Vintecc Develops PLC System for Multi-Axle Harvesting Machine Using Model-Based Design

“Model-Based Design sped development enormously, made it possible to offer additional features with little additional work, and gave us a high level of confidence in the software we delivered. Without modeling and simulation, we might still be struggling to get the system up and running.”


Develop a PLC-based control system for a four-axle, 100-ton capacity harvesting machine


Use Model-Based Design to develop controller and plant models, verify designs with MIL and HIL simulations, and generate production Structured Text for PLC deployment


  • 90% of design verified before hardware was available
  • Development schedule shortened by months
  • New features implemented within days
Harvester incorporating the Vintecc control system.

A key client of the Belgian consulting firm Vintecc recently redesigned and built a harvesting machine with a highly customized architecture. With a 780hp engine driving three independent rear axles and two independent wheels on the front axle, the harvester is capable of collecting and hauling 100 tons of produce in a single load.

Vintecc designed and implemented the control system for the entire harvester, including the powertrain, collector, and all other mechanical and hydraulic components, using Simulink® and Model-Based Design.

“With any huge machine, safety and reliability are critical,” says Vincent Theunynck, founder and principal engineer at Vintecc. “By modeling and simulating the control software as well as the powertrain and other core components in Simulink, we could see how it all worked. We verified that the software performed as intended—first in model-in-the-loop simulations, then in hardware-in-the-loop simulations—before testing on the actual machine.”


The previous version of the harvester was smaller and easier to control, requiring only simple electronic controls and no software. The new harvester, with a lot more functionality and a much greater capacity, required a significantly more complex control system. Theunynck needed to accurately model the harvester’s powertrain and hydraulic components to enable simulation-based debugging and verification of the controllers before hardware was available.

Although Theunynck had experience developing controllers in C, he had little previous experience with Structured Text (ST). To help ensure that the overall system would behave as expected, Theunynck wanted to avoid hand-coding the PLCs and debugging the control code on the actual machine. Instead, he wanted to debug and verify his design through simulation and then automatically generate IEC 61131-3 ST source code for the PLC systems.


Vintecc modeled, simulated, and implemented the complete harvester control system using Model-Based Design with MATLAB®, Simulink, and Simscape™.

Theunynck partitioned the overall control system design into three major application programs, each implemented on a separate PLC and communicating with one another over a CAN network.

Vintecc created a model for each controller that included Stateflow® charts to manage execution modes and Simulink elements such as PID Controller blocks to control the harvester’s hydraulic and mechanical systems.
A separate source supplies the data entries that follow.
RuCoSi3 (P-4c2)

The starting structure is that of Ru2Ge3 (P-4c2), with the Ru on one of its sites replaced by Co, and Ge replaced by Si.

Method
VASP relaxed the atoms and the lattice in PBE, with PBE PAW potentials (Si, Co, Ru_pv), a 520 eV cutoff, Gaussian smearing of 0.1 eV and 5×5×3 k-points along the computed cell's own vectors. The spins are collinear and spin–orbit coupling is left out, so no moment has an orbital part. An atom's moment is the part within a sphere round it, so the atoms' moments needn't add up to the cell's.

Computing times, on virtual CPUs of a shared Intel Xeon server
Method | k-points | Work | Runs | Total CPU time
PBE (VASP) | 5×5×3 | 1 cell of 20 atoms, relaxed | 6 | 82 min
A total includes any relaxation, mostly from another method's geometry, and further runs for band edges, spin states, other properties or references, whose cells and meshes can differ.

A machine-learned potential finds that the relaxed structure, once disturbed, distorts and gains about 29 meV per atom or more. The PBE formation energy is against the pure elements, each relaxed by the same method, and has no fitted corrections. In a test on known compounds, such values lay typically 0.05 eV per atom from measured enthalpies, and over 0.18 in one case of ten. It doesn't show whether the crystal is stable against other compounds.

Structure
The crystal is tetragonal (P-4c2). Its 20-atom cell in JSON:
{"lattice_angstrom": [[5.522, 0.0, 0.0], [0.0, 5.522, 0.0], [0.0, 0.0, 8.6656]], "species": ["Si", "Si", "Si", "Si", "Si", "Si", "Si", "Si", "Si", "Si", "Si", "Si", "Co", "Co", "Co", "Co", "Ru", "Ru", "Ru", "Ru"], "fractional": [[0.8272, 0.8272, 0.75], [0.8272, 0.1728, 0.25], [0.3592, 0.1974, 0.4132], [0.3592, 0.8026, 0.9132], [0.1974, 0.3592, 0.0868], [0.8026, 0.3592, 0.5868], [0.6408, 0.8026, 0.4132], [0.1728, 0.1728, 0.75], [0.1728, 0.8272, 0.25], [0.8026, 0.6408, 0.0868], [0.1974, 0.6408, 0.5868], [0.6408, 0.1974, 0.9132], [0.0, 0.5, 0.8683], [0.5, 0.0, 0.1317], [0.0, 0.5, 0.3683], [0.5, 0.0, 0.6317], [0.0, 0.0, 0.0], [0.5, 0.5, 0.25], [0.5, 0.5, 0.75], [0.0, 0.0, 0.5]]}

Spin moments in μB, in the same order of atoms:
PBE: 0.00 0.00 0.00 0.00 0.00 0.00 0.00 0.00 0.00 0.00 0.00 0.00 0.00 0.00 0.00 0.00 0.00 0.00 0.00 0.00

Results
Property | Method and value
Net spin moment of the 20-atom cell | PBE gives 0.00 μB
Formation energy | PBE gives −0.393 eV/atom
Volume | PBE gives 13.21 Å³ per atom

In PBE the state given has no atom with a moment of 0.1 μB or more, and no gap or one of under 0.1 eV. Its spins started with sizes of 2.5 μB on Co. The crystal was first relaxed from a start with parallel spins, and two other patterns of signs were then tried at that geometry. Both ended with much the same moments as the first. An order that wasn't tried may lie lower. The relaxation kept the symmetry of the atoms and their starting spins. Any distortions of under 0.02 Å were then averaged out.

Crystal record: CdB2O4 (I4/m)

This crystal was built from MgB2S4 (I4/m) by replacing S by O, then replacing Mg by Cd.

VASP relaxed the cell in HSE06, with PBE PAW potentials (B, O, Cd), a 520 eV cutoff, Gaussian smearing of 0.02 eV, 25% exact exchange screened at 0.2 1/Å, and energies, forces and stresses corrected to twice the k-points along each axis by r2SCAN's change. That geometry also served for RPA@r2SCAN (VASP). A copy was also relaxed with r2SCAN (VASP).

Computing times, on virtual CPUs of a shared Intel Xeon server
Method | k-points | One run
HSE06 (VASP) | 4×4×4 | 7.8 min on 4 CPUs
r2SCAN (VASP) | 7×7×7 | 3.4 min on 1 CPU
r2SCAN+D3(BJ) (VASP) | 7×7×7 | 4.6 min on 2 CPUs
mTASK (VASP) | 7×7×7 | 3 min on 1 CPU
r2SCAN0 (VASP) | 4×4×4 | 4.6 min on 6 CPUs
RPA@r2SCAN (VASP) | n/a | 41 min on 8 CPUs
HSE06+BSE (VASP) | 8×8×8 | 30 min on 16 CPUs
One run is the wall time to compute the 7-atom cell from scratch, at fixed geometry with those k-points, plus any analysis of its bands, orbitals and charges, which differs between methods. Semilocal runs correct the energies, forces and stresses of HSE06 (VASP) for a coarse k-mesh, and a single run's time leaves them out. The time of a method with +BSE in its name includes its semilocal bands and screening, but not the run whose gap it borrows. The RPA's time for a cell covers about twenty starts of its program, on the primitive cell and several k-meshes, which count as one run.

The RPA's numerical error is about 5 meV per atom in a crystal with a clear gap and 15 in one without, or at times three times that, so it doesn't resolve smaller differences. The HSE06 k-mesh is coarse, which can put its gap about 0.05 eV off.

Property | Method and value
Band gap (eV) | HSE06 gives 4.31, r2SCAN gives 3.16
Formation energy (eV/atom) | HSE06 gives −2.063, r2SCAN gives −2.130, RPA@r2SCAN gives −2.137
Volume per atom (Å³) | HSE06 gives 10.59, r2SCAN gives 10.19
Harmonic-mean electron mass (m_e) | HSE06 gives 0.615, r2SCAN gives 0.577
Harmonic-mean hole mass (m_e) | HSE06 gives 1.57, r2SCAN gives 1.50

In HSE06 the gap is indirect; the valence edge is mainly O p. Excitons were added by the Bethe-Salpeter equation (HSE06+BSE, in VASP), on PBEsol bands moved rigidly to the gap of HSE06. In tests, such excitons' binding energies lay up to 35% above those of published calculations. The ions are held still. In a polar crystal their screening weakens the real binding, at times severalfold if it is well under 1 eV. The equation's k-mesh and limited bands can put its refractive index 5% off, or 10% near the absorption edge. HSE06's gap is often 1 to 3 eV too narrow in a wide-gap crystal, and about 1 eV in a thin film, which puts the excitons too low by as much, and an index up to 15% too high. In HSE06+BSE, the lowest direct exciton's binding energy is 0.74 eV and the mean refractive index at 589 nm is 1.85. The binding energy counts from the smallest direct gap, and that exciton is dark or weak.

At 0 K, PBEsol in the program VASP finds no imaginary vibration at the zone centre.

The crystal is tetragonal (I4/m). Its primitive cell in extended XYZ format, in Å:
7
Lattice="-3.0256 3.0256 2.0244 3.0256 -3.0256 2.0244 3.0256 3.0256 -2.0244" pbc="T T T"
B 0 3.026 1.012
B 3.026 0 1.012
Cd 0 0 0
O 2.141 0.612 0
O 0.884 2.413 2.024
O 0.612 3.91 0
O 2.413 -0.884 2.024

Cd has 4 O at 2.23 Å; B has 4 O at 1.48 Å.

Using Simscape, Vintecc developed plant models that included tire and vehicle body elements; hydraulic pumps, motors, and cylinders; powertrain components; and mechanical linkages.

To verify the traction control, automatic axle alignment, cruise control, auto-reverse, and other functions of his control design, Theunynck ran model-in-the-loop (MIL) simulations of the controller and plant models in Simulink.
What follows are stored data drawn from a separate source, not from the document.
Computed properties of Hf3Sb2S3 (P-62m)

This crystal was modelled from Hf3P2S3 (P-62m; itself a randomly generated crystal) by replacing P by Sb.

How was it computed?
VASP relaxed the cell in PBEsol, with PBE PAW potentials (S, Sb, Hf_pv), a 520 eV cutoff, Gaussian smearing of 0.1 eV. A copy was also relaxed with the machine-learned potential PET-OMAD-S.

Computing times, on virtual CPUs of a shared server
Method | k-points | One run
PBEsol (VASP) | 6×6×10 | 3 min on 1 CPU
PET-OMAD-S | n/a | under 1 s on 1 CPU
One run is the wall time to compute the 8-atom cell from scratch, at fixed geometry with those k-points, plus any analysis of its bands, orbitals and charges, which differs between methods.

The formation energy's elemental references include the S8 molecule.

Where are the atoms?
The crystal is hexagonal (P-62m). Its primitive cell in extended XYZ format, in Å:
8
Lattice="3.6089 6.2507 0 3.6089 -6.2507 0 0 0 -3.9301" pbc="T T T"
Sb 3.609 -2.084 0
Sb 3.609 2.084 0
S 5.371 0 -1.965
S 0.923 -1.599 -1.965
S 0.923 1.599 -1.965
Hf 2.205 -3.82 -1.965
Hf 2.807 0 -1.965
Hf 2.205 3.82 -1.965

Hf has 3 S at 2.47 to 2.56 and 4 Sb at 2.97 Å.

What does the calculation predict?
Property | Method and value
Formation energy (eV/atom) | PBEsol gives −0.991, PET-OMAD-S gives −1.025
Volume per atom (Å³) | PBEsol gives 22.16, PET-OMAD-S gives 22.20
Bulk modulus (GPa) | PET-OMAD-S gives 94

It has no band gap in PBEsol.

What is known of its stability?
At 0 K, PET-OMAD-S finds a vibration that is very soft or unstable.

Computed properties of HfZr3Ga4Sb4 (I4mm)

HfZr3Ga4Sb4 was modelled from TiGaSb (P4/nmm) by replacing 25% of the Ti by Hf in an ordered pattern, then replacing Ti by Zr.

The geometry is from r2SCAN (our DFT code, 500 eV cutoff) under symmetry constraints. Values from the hybrid HSE06 (our DFT code), PBEsol (our DFT code) and the machine-learned potential PET-MAD-S 1.6 follow a separate relaxation.

Computing times, on virtual CPUs of a shared AMD EPYC server
Method | k-points | One run
r2SCAN (our DFT code) | 6×6×6 | 1.9 min on 1 CPU
PBEsol (our DFT code) | 6×6×6 | 66 s on 1 CPU
r2SCAN+rVV10 (our DFT code) | 6×6×6 | 82 s on 1 CPU
OFR2 (VASP) | 6×6×6 | not given
HSE06 (our DFT code) | 6×6×6 | 71 s on 12 CPUs
HISS (our DFT code) | 6×6×6 | 92 s on 12 CPUs
PET-MAD-S 1.6 | n/a | under 1 s on 1 CPU
One run is the wall time to compute the 12-atom cell from scratch, at fixed geometry with those k-points, plus any analysis of its bands, orbitals and charges, which differs between methods.

HSE06 tends to make a metal's bands too wide and its moments too large, so a GGA is often nearer to measurement. The density of states is a broadened average over interpolated bands, and can be 20% or more from the value at the Fermi level itself.

data_HfZr3Ga4Sb4
_symmetry_space_group_name_H-M 'I4mm'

After generating CODESYS® compliant ST from the controller models with Simulink PLC Coder™, he compiled the application in the CODESYS environment and deployed his control designs to three PLCs from the IFM EcoMat Mobile product family.
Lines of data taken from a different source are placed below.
Cubic BaSrLiRuO6 from first principles

BaSrLiRuO6 was derived from Ba2CaRuO6 (Fm-3m) by replacing 50% of the Ba by Sr in an ordered pattern, then replacing Ca by Li.

How was it computed?
The geometry is from r2SCAN (our DFT code, 500 eV cutoff) under symmetry constraints. Values from the hybrid HSE06 (our DFT code), PBEsol (VASP) and the machine-learned potential MACE-MPA-0 follow a separate relaxation.

Computing times, on virtual CPUs of a shared AMD EPYC server
Method | k-points | One run
r2SCAN (our DFT code) | 7×7×7 | 26 s on 1 CPU
r2SCAN (VASP) | 7×7×7 | not given
PBEsol (VASP) | 7×7×7 | not given
r2SCAN+rVV10 (our DFT code) | 7×7×7 | 19 s on 1 CPU
OFR2 (VASP) | 7×7×7 | not given
HSE06 (our DFT code) | 7×7×7 | 63 s on 6 CPUs
MACE-MPA-0 | n/a | under 1 s on 1 CPU
PBEsol+DMFT (w2dynamics) | 10×10×10 | not given
One run is the wall time to compute the 10-atom cell from scratch, at fixed geometry with those k-points, plus any analysis of its bands, orbitals and charges, which differs between methods. DMFT's k-points and times are for primitive cells, which can have fewer atoms, and one run covers its bands and all the iterations of its loop.

HSE06 tends to make a metal's bands too wide and its moments too large, so a GGA is often nearer to measurement. The density of states is a broadened average over interpolated bands, and can be 20% or more from the value at the Fermi level itself.

Where are the atoms?
Cubic, F-43m (No. 216), with a = 7.927 Å
O 24f (0, 0, 0.263)
Li 4a (0, 0, 0)
Ru 4b (0, 0, 1/2)
Sr 4d (1/4, 1/4, 3/4)
Ba 4c (1/4, 1/4, 1/4)

What is known of its stability?
At 0 K, HSE06 finds it unstable, with imaginary vibration at the zone centre (down to 29i cm⁻¹).

What does the calculation predict?
Formation energy (eV/atom): r2SCAN gives −2.068, HSE06 gives −1.754, PBEsol gives −2.021, MACE-MPA-0 gives −2.008
Volume per atom (Å³): r2SCAN gives 12.45, HSE06 gives 12.39, PBEsol gives 12.19, MACE-MPA-0 gives 13.06
Bulk modulus (GPa): HSE06 gives 98, MACE-MPA-0 gives 87
Density of states at E_F (states/eV per atom): r2SCAN gives 0.57, HSE06 gives 0.46, PBEsol gives 0.53
Shear modulus (GPa): HSE06 gives 42, MACE-MPA-0 gives 39
Debye temperature from elasticity (K): HSE06 gives 390, MACE-MPA-0 gives 380
Highest phonon at Γ (cm⁻¹): HSE06 gives 768, MACE-MPA-0 gives 683

It has no band gap in r2SCAN, and the states at the Fermi level are mainly O p and Ru d. It has none in HSE06 either. Dynamical mean-field theory (PBEsol+DMFT in w2dynamics; U = 4.8 eV and J = 0.62 eV on Ru d; a static U of 8 eV on O p) describes the paramagnet at 600 K. Such results depend on U and J, and some true Mott insulators stay metals. The paramagnet is a Fermi liquid. It has a mass enhancement of 1.2 and no large unscreened d moment.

Using Vehicle Network Toolbox™, Theunynck implemented a CAN interface on the plant models, enabling the models to send and receive messages via a CAN bus. He conducted hardware-in-the-loop (HIL) simulations in which the PLC controllers communicated via CAN messages with the Simulink plant models, which he ran in real time with Simulink Desktop Real-Time™.

Throughout development, Theunynck used MATLAB to postprocess and visualize simulation results.

Having verified and validated 90% of the software via simulation, the only remaining step was to test the PLC control system on the actual hardware to ensure correct parameter tuning before the completed system was delivered to the client.


  • 90% of design verified before hardware was available. “These machines are deployed in a very short timeframe, so they have to be extremely reliable,” says Theunynck. “Our rigorous verification and validation process reduced the number of potential errors to an absolute minimum, ensuring that the machine will remain fully operational, with no downtime or disruption of the client’s business.”
  • Development schedule shortened by months. “Model-Based Design shortened development by two to three months because it enabled us to automatically generate production software and verify functional behavior through simulation,” Theunynck says. “As a result we were able to develop more automatic features than we had initially intended, giving the client a greater return on his software investment.”
  • New features implemented within days. “Well into the project, the client asked for two new features: cruise control and auto-reverse,” says Theunynck. “With a conventional hand-coding approach, the changes would have taken at least 10 days to implement. With Model-Based Design, I implemented and tested both features in just two days.”